A simple, no-pectin fig jam recipe perfect for cheese boards. This small-batch preserve has a hint of rosemary and is safe for water-bath canning.
Author:purejoyalex
Prep Time:15 minutes
Cook Time:45 minutes
Total Time:1 hour
Yield:Approximately 3 (8-ounce) jars 1x
Category:Preserves
Method:Water Bath Canning
Cuisine:American
Diet:Vegetarian
Ingredients
Scale
2 pounds fresh figs, stemmed and quartered
1 cup granulated sugar
1/4 cup lemon juice
1 tablespoon fresh rosemary, finely chopped
1/4 teaspoon salt
Instructions
Combine figs, sugar, lemon juice, rosemary, and salt in a large pot.

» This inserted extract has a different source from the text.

According to DFT (r2SCAN), the Σ33 (441)[1-10] symmetric tilt grain boundary in fcc Rh (remark: this method missed its lab check; a lower structure may exist; may depend on the cell's size) has an excess energy of the grain boundary per unit area of 1.396 J/m² and an interfacial excess volume per unit area of 0.23 Å. According to r2SCAN molecular dynamics, the recoil ejection of W from the surface of clean W(100) (one recoil event of 8.911 eV, momentum normal to the surface and toward the vacuum, outermost W held to the surface by 9 W–W bonds, 0.80 nm² cell at 0 K) has a sphere-integrated magnetic moment on the W after 17.16 fs of 1.68 μ_B, a sphere-integrated magnetic moment on the W after 37.05 fs of 2.96 μ_B, a sphere-integrated magnetic moment on the W after 60.09 fs of 3.70 μ_B, a sphere-integrated magnetic moment on the W after 82.45 fs of 3.97 μ_B, a sphere-integrated magnetic moment on the W after 114.15 fs of 4.18 μ_B and a sphere-integrated magnetic moment on the W after 150.06 fs of 4.32 μ_B. At the HSE06-D3(BJ)//r2SCAN+rVV10 level, MoO2Cl2 adsorbed on a full inhibitor layer of CF3COOH (bound by CF3COOH + OH* → C2O2F3* + H2O; 3.4 per nm²) on a-SiO2 slab with 4.1 surface OH per nm² (surface cell area 1.45 nm²) (remark: not checked against measurements; one patch of a glass that a learned potential made; the slab has a lower form) shows an adsorption energy for molecular (undissociated) adsorption, negative if favourable of -0.42 eV. At the PBE0-D3(BJ) level, the gas-phase reaction cyclo[CH2CH2CH2CH2CH2CH2CHCH] → cyclo[CH2CH2CH2CH2CHCHCHCH] + H2 (remark: the same calculation in ωB97M-V missed its lab check on main-group barriers) shows a ΔH‡_298 (single step) of 255.0 kJ/mol and an Eyring activation entropy at 298 K and 1 bar (single step) of -11 J/(mol K). At the rev-vdW-DF2 level, the band of the C-H stretch of CH bonded to two C and Ru (5 modes per cell) at the reacting site after the step Si-H* + RuCp2 → Si-Ru(C5H5)* + CpH on Si(100)-(2×1) with the dangling bond of each dimer atom saturated by H (1.2 nm² surface cell) (remark: not checked against measurements; the product may have lower forms) shows an integrated IR absorption intensity per cell, polarised along the surface normal of 0.3 km/mol. According to r2SCAN-D4//ωB97X-D3(BJ), the gas-phase dissociative ionization e⁻ + CrO2Cl2 → CrO2Cl + Cl⁺ + 2 e⁻ (remark: not checked against measurements; the double hybrid and the other functionals disagree) has a thermodynamic threshold (T = 0 K) of 16.44 eV. At the RPBE level, Bi at the Σ9 (221)[1-10] symmetric tilt grain boundary in fcc Al (one solute atom per 0.96 nm²) (remark: only its sign in r2SCAN was checked against measurements) shows a Rice-Wang change in cleavage work per impurity atom (negative when embrittling), impurity at its minimum-energy site on either cleaved surface of -1.55 eV. According to RPBE-D3//r2SCAN+rVV10, AlMe2Cl adsorbed on fluorinated rutile GeO2(110), with 5.6 terminal F and 5.6 bridging F per nm² (non-dissociative adsorption, θ = 0.93 nm⁻²) (remark: not checked against measurements; the gap nearly closes, so it's sensitive to the cell and method; depends on the slab's thickness; counts from the monomer, though the vapour can be largely dimers; at best metastable, as a reacted form is lower in r2SCAN+rVV10) has an E_slab+ads − E_slab − E_ads,free of -0.80 eV. According to hybrid DFT (HSE06), an Ir_i center in β-Si3N4 (M_tot = 0 μ_B at q = -1, M_tot = 1 μ_B at q = -2) (remark: one charge is never the lowest (negative U); such barriers missed their lab check, and real ones can be far lower) has a classical thermal barrier for electron capture from the 1D configuration-coordinate model, starting charge state -1 of 0.17 eV. At the ωB97X-D3(BJ) level, gaseous SO2Cl2⁻ (doublet, anion of: sulfuryl chloride) shows a charge on the S atom from Hirshfeld population analysis (HPA) of 0.40 e, a Hirshfeld partial charge on each oxygen atom of -0.33 e, a Hirshfeld partial charge on each chlorine atom of -0.36 e, a Hirshfeld spin density on S of 0.26, a Hirshfeld spin population per O atom of 0.05 and a Hirshfeld spin population per Cl atom of 0.32. At the LAK on r2SCAN geometries level, a Ga atom (neighbours O at 1.84, 1.84 and 1.87 Å; nearest metal Zn at 2.79 Å; 1.93 Å from the defect) with the most spin in its sphere at an O vacancy holding one H (charge 0; as H on metal; the missing O was bonded to 2 Ga and 1 Zn; nearest metals Zn at 1.4 Å, Ga at 1.9 Å, Ga at 2.3 Å, Zn at 3.1 Å and Zn at 3.7 Å) in amorphous In-Ga-Zn oxide (In:Ga:Zn = 1:3:2) (remark: a learned potential made the glass; this form is never the stable one in HSE06) shows a s-projected atomic spin population (PAW sphere) of 0.074 electrons, a p-electron spin moment of the atom within its PAW sphere of 0.105 electrons and a d contribution to the atomic spin moment inside the PAW sphere of 0.007 electrons. At the DFT (r2SCAN) level, sphalerite-structure AlN:Gd (8.33 at.% of cations) (no applied stress, one SQS realization with cell contents Al44Gd4N48) (remark: the same calculation in HSE06 missed its lab check; 4f levels left out) shows a computed energy band gap (counting any defect levels) of 3.53 eV.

Let sit for 10 minutes to allow figs to release juices.
Bring the mixture to a boil over medium-high heat, stirring occasionally.
Reduce heat to low and simmer, stirring frequently, until the jam has thickened, about 30-45 minutes. Mash figs with a potato masher or fork as they soften.
Test for set by placing a small amount of jam on a chilled plate. If it wrinkles when pushed, it is ready.
Ladle hot jam into sterilized canning jars, leaving 1/4 inch headspace.
Wipe rims and place lids on jars. Screw bands on fingertip tight.
Process in a boiling water bath for 10 minutes.
Remove jars from canner and let cool completely on a towel-lined counter.
Notes
Use ripe, fresh figs for the best flavor.
Adjust rosemary to your preference.
Ensure your canning jars and lids are properly sterilized.
This jam pairs wonderfully with Brie, goat cheese, and crusty bread.